> **Work item**: Reproduce word for word, from the entries below, the line with "According to r²SCAN, LiScTi2O6", the line with "At the HSE06", and every line between them, and nothing more.
Start of The input
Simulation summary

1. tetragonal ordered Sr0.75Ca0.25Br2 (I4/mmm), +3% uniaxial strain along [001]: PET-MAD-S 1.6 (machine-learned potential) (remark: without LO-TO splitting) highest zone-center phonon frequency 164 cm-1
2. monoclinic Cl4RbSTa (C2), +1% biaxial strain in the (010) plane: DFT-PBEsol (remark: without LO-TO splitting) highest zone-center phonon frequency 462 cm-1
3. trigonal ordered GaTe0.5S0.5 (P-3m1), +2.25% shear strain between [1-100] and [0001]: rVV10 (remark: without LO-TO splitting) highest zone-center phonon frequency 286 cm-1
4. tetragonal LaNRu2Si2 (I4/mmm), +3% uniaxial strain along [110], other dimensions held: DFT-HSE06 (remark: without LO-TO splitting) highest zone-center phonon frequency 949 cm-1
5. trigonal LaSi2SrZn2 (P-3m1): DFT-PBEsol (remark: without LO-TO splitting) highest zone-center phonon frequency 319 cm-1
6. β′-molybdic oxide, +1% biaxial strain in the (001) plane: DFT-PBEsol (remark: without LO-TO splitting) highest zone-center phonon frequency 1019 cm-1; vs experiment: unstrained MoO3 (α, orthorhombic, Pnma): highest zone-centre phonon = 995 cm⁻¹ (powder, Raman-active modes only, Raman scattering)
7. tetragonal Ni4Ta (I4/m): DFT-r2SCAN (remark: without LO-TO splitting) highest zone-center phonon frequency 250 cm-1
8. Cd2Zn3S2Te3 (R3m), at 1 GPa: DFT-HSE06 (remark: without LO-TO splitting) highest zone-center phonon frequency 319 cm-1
End of The input
Start of The input
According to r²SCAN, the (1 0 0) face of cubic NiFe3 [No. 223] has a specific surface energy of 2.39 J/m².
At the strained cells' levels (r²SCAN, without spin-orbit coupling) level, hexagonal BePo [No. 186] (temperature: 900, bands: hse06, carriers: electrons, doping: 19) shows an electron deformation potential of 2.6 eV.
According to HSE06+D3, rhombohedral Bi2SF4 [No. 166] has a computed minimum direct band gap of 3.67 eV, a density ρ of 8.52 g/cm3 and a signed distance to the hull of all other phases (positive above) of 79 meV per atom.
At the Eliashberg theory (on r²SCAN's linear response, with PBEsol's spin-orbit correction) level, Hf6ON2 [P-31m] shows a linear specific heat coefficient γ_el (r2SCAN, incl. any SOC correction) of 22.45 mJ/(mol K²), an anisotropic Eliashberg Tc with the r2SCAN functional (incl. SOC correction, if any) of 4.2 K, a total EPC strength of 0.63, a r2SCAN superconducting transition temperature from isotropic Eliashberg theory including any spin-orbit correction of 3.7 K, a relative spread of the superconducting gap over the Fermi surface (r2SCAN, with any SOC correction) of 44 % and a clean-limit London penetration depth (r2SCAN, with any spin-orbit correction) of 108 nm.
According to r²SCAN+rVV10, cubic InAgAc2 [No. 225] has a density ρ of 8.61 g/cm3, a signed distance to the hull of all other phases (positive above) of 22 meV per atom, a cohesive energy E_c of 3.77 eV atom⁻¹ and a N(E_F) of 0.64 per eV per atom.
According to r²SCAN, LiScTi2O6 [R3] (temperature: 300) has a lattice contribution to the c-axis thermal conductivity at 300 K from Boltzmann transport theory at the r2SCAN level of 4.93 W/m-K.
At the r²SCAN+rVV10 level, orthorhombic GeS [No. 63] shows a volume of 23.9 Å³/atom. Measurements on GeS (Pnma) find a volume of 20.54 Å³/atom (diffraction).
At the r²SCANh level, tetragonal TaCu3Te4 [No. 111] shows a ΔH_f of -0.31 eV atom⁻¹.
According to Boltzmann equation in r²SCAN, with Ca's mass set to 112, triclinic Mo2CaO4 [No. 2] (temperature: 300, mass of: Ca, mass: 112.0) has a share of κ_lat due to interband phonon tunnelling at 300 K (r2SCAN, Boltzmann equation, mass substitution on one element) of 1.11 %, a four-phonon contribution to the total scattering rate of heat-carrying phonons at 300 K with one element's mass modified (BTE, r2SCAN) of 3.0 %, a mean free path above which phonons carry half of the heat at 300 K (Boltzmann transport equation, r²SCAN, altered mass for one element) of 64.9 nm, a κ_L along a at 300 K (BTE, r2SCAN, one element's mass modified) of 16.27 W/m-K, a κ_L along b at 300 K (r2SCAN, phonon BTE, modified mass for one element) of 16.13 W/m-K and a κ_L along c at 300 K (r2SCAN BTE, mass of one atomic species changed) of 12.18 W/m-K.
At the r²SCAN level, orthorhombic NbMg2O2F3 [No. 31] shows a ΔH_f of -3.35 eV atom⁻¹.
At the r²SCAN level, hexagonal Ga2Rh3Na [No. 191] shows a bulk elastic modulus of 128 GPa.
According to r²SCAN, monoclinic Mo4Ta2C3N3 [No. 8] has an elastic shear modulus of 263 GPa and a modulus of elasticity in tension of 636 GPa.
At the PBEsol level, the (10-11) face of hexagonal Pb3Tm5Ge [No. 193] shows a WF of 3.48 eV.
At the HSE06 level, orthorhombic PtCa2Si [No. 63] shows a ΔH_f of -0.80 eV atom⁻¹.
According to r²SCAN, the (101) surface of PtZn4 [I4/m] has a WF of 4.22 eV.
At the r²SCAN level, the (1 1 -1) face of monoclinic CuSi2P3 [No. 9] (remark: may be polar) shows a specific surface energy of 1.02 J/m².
End of The input
Start of The input
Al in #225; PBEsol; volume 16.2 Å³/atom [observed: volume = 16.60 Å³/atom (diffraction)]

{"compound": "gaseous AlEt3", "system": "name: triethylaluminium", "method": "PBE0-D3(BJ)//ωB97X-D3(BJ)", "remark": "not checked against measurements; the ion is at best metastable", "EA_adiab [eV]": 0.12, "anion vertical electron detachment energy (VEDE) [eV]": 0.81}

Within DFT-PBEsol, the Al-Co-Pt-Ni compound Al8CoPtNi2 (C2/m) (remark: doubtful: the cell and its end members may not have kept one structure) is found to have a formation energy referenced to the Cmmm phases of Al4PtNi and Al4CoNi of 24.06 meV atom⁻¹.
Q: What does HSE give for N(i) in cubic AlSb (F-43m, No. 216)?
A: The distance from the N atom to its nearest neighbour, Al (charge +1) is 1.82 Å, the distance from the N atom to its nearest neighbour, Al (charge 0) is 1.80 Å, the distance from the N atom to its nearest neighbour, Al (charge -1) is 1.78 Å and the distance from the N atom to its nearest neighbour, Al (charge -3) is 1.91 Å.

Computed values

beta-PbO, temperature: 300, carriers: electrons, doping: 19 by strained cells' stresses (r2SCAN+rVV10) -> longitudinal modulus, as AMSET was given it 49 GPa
End of The input
> **Task result**:
According to r²SCAN, LiScTi2O6 [R3] (temperature: 300) has a lattice contribution to the c-axis thermal conductivity at 300 K from Boltzmann transport theory at the r2SCAN level of 4.93 W/m-K.
At the r²SCAN+rVV10 level, orthorhombic GeS [No. 63] shows a volume of 23.9 Å³/atom. Measurements on GeS (Pnma) find a volume of 20.54 Å³/atom (diffraction).
At the r²SCANh level, tetragonal TaCu3Te4 [No. 111] shows a ΔH_f of -0.31 eV atom⁻¹.
According to Boltzmann equation in r²SCAN, with Ca's mass set to 112, triclinic Mo2CaO4 [No. 2] (temperature: 300, mass of: Ca, mass: 112.0) has a share of κ_lat due to interband phonon tunnelling at 300 K (r2SCAN, Boltzmann equation, mass substitution on one element) of 1.11 %, a four-phonon contribution to the total scattering rate of heat-carrying phonons at 300 K with one element's mass modified (BTE, r2SCAN) of 3.0 %, a mean free path above which phonons carry half of the heat at 300 K (Boltzmann transport equation, r²SCAN, altered mass for one element) of 64.9 nm, a κ_L along a at 300 K (BTE, r2SCAN, one element's mass modified) of 16.27 W/m-K, a κ_L along b at 300 K (r2SCAN, phonon BTE, modified mass for one element) of 16.13 W/m-K and a κ_L along c at 300 K (r2SCAN BTE, mass of one atomic species changed) of 12.18 W/m-K.
At the r²SCAN level, orthorhombic NbMg2O2F3 [No. 31] shows a ΔH_f of -3.35 eV atom⁻¹.
At the r²SCAN level, hexagonal Ga2Rh3Na [No. 191] shows a bulk elastic modulus of 128 GPa.
According to r²SCAN, monoclinic Mo4Ta2C3N3 [No. 8] has an elastic shear modulus of 263 GPa and a modulus of elasticity in tension of 636 GPa.
At the PBEsol level, the (10-11) face of hexagonal Pb3Tm5Ge [No. 193] shows a WF of 3.48 eV.
At the HSE06 level, orthorhombic PtCa2Si [No. 63] shows a ΔH_f of -0.80 eV atom⁻¹.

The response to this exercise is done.